A: A Public Limited Company can have an unlimited number of shareholders and can offer shares to the public and accept public deposits. Each shareholder’s liability is limited to the unpaid amount on their shares. At least seven shareholders are required to set up a Public Limited Company.
Q3: Which Company Type is Best for Me?
A: Choosing between a Private and Public Limited Company depends on your needs. A Private Limited Company is often better if you don’t need to raise funds from the public and want to keep ownership within a small group of people. It also has fewer compliance requirements.
Q4: What is the Minimum Capital Required for a Private Limited Company?
A: The minimum paid-up capital for a Private Limited Company was once INR 1,00,000, but this requirement has been removed by the Companies Act 2013. There is no maximum limit on the authorized or paid-up capital, and it can be increased anytime with additional stamp duty and registration fees.
Q5: What is the Difference Between Authorized Capital and Paid-Up Capital?
A:Authorized Capital is the maximum amount of capital a company can issue to shareholders, as approved by the Registrar of Companies. Paid-Up Capital is the portion of the authorized capital that has been actually paid by shareholders.
Q6: How Do I Get Approval for a Company Name?
A:To get your company name approved, you need to:
Submit Form No. INC-1 online using a Digital Signature.
Provide alternative names, details of promoters, authorized capital, and main business objectives.
The Registrar of Companies (ROC) reviews the application and sends approval or objections via email within 3-4 days.
Q7: What are the Memorandum of Association (MOA) and Articles of Association (AOA)?
- MOA: This document outlines the company’s objectives and scope.
- AOA: This document includes the rules for managing the company.
Both documents need to be drafted, signed, and stamped. Stamp duty varies based on the company’s authorized capital
Q8: What Documents Are Needed for Company Formation?
For incorporation, you need:
- MOA and AOA: Signed by promoters with personal details and the number of shares they will subscribe to.
- Form INC-7: For incorporating a new company (excluding OPC).
- Form INC-8: A declaration on non-judicial stamp paper confirming compliance with incorporation requirements.
- Form INC-22: Information about the company’s registered office.

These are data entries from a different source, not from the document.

Eg(Tb4O4Se3) = 1.38 eV.

Y2NiMnO6 has a bandgap of 1.68 eV.

What is the bandgap of Lu3Ga5O12? It is approximately 5.53 eV.

With a bandgap of around 2.88 eV, Bi2Mo3O12 is a semiconductor.

With a bandgap of around 1.0 eV, LaOBiS2 is a semiconductor.

The conduction band of AgNbO3 lies about 2.8 eV above its valence band.

Ag2BiO3 has a bandgap of about 1.25 eV.

The bandgap of Sn0.97Ni0.03O2 is 3.76 eV.

The bandgap of SmNbO4 is 4.95 eV.

It takes 1.9 eV to lift an electron across the bandgap of LaTaO2N.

- Form DIR-12: Consent from proposed directors (not required for private companies).
- Form DIR-2: Appointment of directors.
- INC-9: Declaration by first directors.
- Power of Attorney: Authorized person to act on behalf of the subscribers.
- Filing Fees: Applicable fees for registration.
Q9: How is the Certificate of Incorporation Issued?
Once the documents are submitted, the ROC reviews and makes necessary corrections. After compliance, the Certificate of Incorporation is issued
Q10: When Can the Company Start Business?
- Public Companies: Must complete legal formalities, including a statutory meeting and report, before starting business operations.
- Private Companies: Can start business immediately after incorporation.
Q11: What if I’m Not in India?
You can appoint someone in India with a Power of Attorney to handle formalities. The Power of Attorney and other documents need to be notarized and attested by the Indian Embassy or Consulate in your country
Q12: What Approvals Are Needed for Foreign Investors?
After incorporation, foreign investors must either:
- Inform the Reserve Bank of India (RBI) about foreign equity or
- Obtain approval from the Foreign Investment Promotion Board (FIPB).
Approval or intimation depends on the business sector.
Q13: How Can a Foreign Company Invest in India?
After incorporation, foreign investors must either:
- Automatic Approval: For most activities, foreign investment can be reported to RBI within 30 days without prior approval.
- FIPB Approval: Required for activities not eligible for Automatic Approval
This simplified guide helps you understand the essential aspects of forming a company in India. For personalized assistance, contact KKKD & Co. to navigate the process smoothly.
Q14:What is the process for appointing an auditor?
The auditor must be appointed at the AGM. The auditor should be qualified under the Institute of Chartered Accountants of India Act 1949 and must be independent of the company.